--- TASKS TO CARRY OUT ---
**A.** According to the text on student evaluation of teaching, what range does the score for an instructor's performance usually fall in?
**B.** Apart from giving lecturers feedback, what three things does the text on student evaluation of teaching say the score or the SET assessment becomes part of, is taken into account for, or can be used in? List them all.

--- SUPPLIED TEXT ---
The Dreaded Student Evaluation of Teaching

Every academic in Australia has to face student evaluation of teaching (SET), typically on an annual or more frequent basis. Students are asked to fill out questionnaires on each lecturer assessing the value and clarity of their lectures.  So far so good. It is important, I hear you say, for lecturers to receive feedback on their performance, and I agree. No-one would take exception to that. But that is not the only way the results are used.  The answers to these questionnaires are distilled into a score, usually between 0 and 5 ,of the instructor’s performance that becomes part of their overall annual assessment. In turn, this SET assessment is taken into account for promotion and can  also be used in the ranking of the institution. Good (in terms of SET scores) teachers are rewarded, albeit minimally, and teaching awards are now almost de rigeur on CVs of applicants for tenured positions in top institutions in Australia.

--- EXTRACTED DATA ---
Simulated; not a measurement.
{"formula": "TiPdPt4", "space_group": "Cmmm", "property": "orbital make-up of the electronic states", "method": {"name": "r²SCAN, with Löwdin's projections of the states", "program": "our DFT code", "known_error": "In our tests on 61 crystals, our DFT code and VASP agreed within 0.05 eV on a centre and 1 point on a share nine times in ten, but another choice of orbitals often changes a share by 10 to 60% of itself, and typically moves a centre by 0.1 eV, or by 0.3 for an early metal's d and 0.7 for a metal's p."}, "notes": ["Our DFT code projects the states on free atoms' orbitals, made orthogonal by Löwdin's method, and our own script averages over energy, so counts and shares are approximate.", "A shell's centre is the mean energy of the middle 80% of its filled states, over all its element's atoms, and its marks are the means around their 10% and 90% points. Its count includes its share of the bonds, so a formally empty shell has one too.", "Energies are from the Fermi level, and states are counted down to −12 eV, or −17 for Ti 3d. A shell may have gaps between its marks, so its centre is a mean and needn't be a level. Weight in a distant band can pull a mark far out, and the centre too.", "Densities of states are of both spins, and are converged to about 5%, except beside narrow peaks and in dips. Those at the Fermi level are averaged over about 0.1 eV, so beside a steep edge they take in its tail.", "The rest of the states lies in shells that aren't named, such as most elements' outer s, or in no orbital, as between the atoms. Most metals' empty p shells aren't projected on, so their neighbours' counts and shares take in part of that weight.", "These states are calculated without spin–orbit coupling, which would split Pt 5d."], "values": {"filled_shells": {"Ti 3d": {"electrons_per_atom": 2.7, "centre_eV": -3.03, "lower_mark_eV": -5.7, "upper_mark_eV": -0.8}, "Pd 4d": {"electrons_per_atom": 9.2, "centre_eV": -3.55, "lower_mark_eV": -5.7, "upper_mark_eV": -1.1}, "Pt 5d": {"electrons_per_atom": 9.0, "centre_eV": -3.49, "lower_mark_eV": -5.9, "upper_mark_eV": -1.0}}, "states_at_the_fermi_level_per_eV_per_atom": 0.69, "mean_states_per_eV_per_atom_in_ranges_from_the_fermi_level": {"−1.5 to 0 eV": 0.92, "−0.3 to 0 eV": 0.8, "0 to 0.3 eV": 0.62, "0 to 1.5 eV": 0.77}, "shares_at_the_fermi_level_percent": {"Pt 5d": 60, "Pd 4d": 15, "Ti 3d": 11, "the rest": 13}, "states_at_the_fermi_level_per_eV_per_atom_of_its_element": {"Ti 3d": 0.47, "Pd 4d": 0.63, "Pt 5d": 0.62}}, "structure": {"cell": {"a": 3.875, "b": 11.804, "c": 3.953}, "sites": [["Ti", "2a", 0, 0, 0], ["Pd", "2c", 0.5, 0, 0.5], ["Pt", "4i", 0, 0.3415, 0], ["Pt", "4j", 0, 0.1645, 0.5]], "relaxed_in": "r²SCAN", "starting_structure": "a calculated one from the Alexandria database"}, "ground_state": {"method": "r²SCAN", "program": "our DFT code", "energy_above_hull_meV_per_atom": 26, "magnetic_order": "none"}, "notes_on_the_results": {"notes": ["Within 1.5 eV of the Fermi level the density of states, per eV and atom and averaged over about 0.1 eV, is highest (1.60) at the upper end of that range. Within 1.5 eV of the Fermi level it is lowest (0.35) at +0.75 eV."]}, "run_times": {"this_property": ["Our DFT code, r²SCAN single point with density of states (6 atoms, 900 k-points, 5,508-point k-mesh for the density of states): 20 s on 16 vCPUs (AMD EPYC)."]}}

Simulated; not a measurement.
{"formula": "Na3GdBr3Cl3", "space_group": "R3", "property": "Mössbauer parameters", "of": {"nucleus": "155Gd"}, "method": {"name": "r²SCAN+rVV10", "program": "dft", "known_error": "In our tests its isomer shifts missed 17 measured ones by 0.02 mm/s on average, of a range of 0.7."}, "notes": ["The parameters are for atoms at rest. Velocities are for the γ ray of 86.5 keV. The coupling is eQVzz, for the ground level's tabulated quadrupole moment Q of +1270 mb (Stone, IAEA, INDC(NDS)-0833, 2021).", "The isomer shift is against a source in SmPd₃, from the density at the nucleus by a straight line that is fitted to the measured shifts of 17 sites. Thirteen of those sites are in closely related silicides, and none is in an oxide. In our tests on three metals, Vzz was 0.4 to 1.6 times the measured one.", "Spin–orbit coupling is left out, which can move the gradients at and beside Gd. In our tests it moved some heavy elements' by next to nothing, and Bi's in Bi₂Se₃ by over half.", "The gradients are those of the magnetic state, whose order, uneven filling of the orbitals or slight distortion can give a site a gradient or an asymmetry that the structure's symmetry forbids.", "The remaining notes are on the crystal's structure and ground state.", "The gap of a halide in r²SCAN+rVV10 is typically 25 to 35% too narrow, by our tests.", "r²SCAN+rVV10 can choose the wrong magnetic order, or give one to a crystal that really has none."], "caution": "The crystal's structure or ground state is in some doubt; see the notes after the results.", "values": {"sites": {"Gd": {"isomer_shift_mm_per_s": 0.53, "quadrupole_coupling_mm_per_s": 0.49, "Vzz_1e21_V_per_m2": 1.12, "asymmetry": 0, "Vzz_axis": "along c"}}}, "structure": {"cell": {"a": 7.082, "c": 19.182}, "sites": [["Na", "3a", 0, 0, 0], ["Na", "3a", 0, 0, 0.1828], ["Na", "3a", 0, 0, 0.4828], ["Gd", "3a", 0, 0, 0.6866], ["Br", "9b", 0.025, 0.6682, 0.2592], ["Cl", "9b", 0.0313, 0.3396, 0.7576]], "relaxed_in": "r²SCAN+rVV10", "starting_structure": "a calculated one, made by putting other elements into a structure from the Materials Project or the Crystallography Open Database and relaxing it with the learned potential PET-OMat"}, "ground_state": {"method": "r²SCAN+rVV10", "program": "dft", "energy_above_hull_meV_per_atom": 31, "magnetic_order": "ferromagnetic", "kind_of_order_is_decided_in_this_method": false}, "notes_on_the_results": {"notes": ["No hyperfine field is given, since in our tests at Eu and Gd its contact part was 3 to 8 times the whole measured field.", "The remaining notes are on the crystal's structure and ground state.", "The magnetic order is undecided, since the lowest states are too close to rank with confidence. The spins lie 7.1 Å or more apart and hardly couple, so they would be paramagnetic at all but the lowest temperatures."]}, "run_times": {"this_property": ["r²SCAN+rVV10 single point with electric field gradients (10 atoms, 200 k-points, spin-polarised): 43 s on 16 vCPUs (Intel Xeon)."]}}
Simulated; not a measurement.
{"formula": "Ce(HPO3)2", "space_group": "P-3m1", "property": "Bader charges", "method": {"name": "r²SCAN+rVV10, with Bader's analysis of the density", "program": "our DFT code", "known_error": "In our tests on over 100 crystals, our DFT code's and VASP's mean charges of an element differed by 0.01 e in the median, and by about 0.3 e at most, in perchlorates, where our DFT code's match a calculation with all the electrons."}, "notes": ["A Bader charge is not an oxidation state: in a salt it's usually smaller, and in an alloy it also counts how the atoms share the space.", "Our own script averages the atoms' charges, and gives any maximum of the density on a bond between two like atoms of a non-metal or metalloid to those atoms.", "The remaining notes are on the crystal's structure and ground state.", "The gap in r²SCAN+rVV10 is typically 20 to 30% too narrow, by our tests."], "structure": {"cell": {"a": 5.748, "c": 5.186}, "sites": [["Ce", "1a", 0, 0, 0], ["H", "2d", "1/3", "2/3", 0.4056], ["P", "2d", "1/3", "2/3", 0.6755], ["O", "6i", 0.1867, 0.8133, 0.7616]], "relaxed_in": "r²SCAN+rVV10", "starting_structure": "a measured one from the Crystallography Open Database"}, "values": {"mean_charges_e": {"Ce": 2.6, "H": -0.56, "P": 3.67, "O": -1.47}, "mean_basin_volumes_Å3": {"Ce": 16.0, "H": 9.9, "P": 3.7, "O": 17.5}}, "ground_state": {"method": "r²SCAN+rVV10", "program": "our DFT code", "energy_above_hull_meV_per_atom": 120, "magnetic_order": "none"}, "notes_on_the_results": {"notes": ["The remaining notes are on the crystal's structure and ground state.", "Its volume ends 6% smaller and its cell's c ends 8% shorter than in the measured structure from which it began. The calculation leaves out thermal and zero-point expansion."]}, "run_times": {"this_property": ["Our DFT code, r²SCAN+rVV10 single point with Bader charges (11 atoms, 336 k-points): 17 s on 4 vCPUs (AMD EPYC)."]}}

--- ANSWERS BY ITEM ---
**A.** Between 0 and 5.

**B.**
- The instructor's overall annual assessment
- Promotion
- The ranking of the institution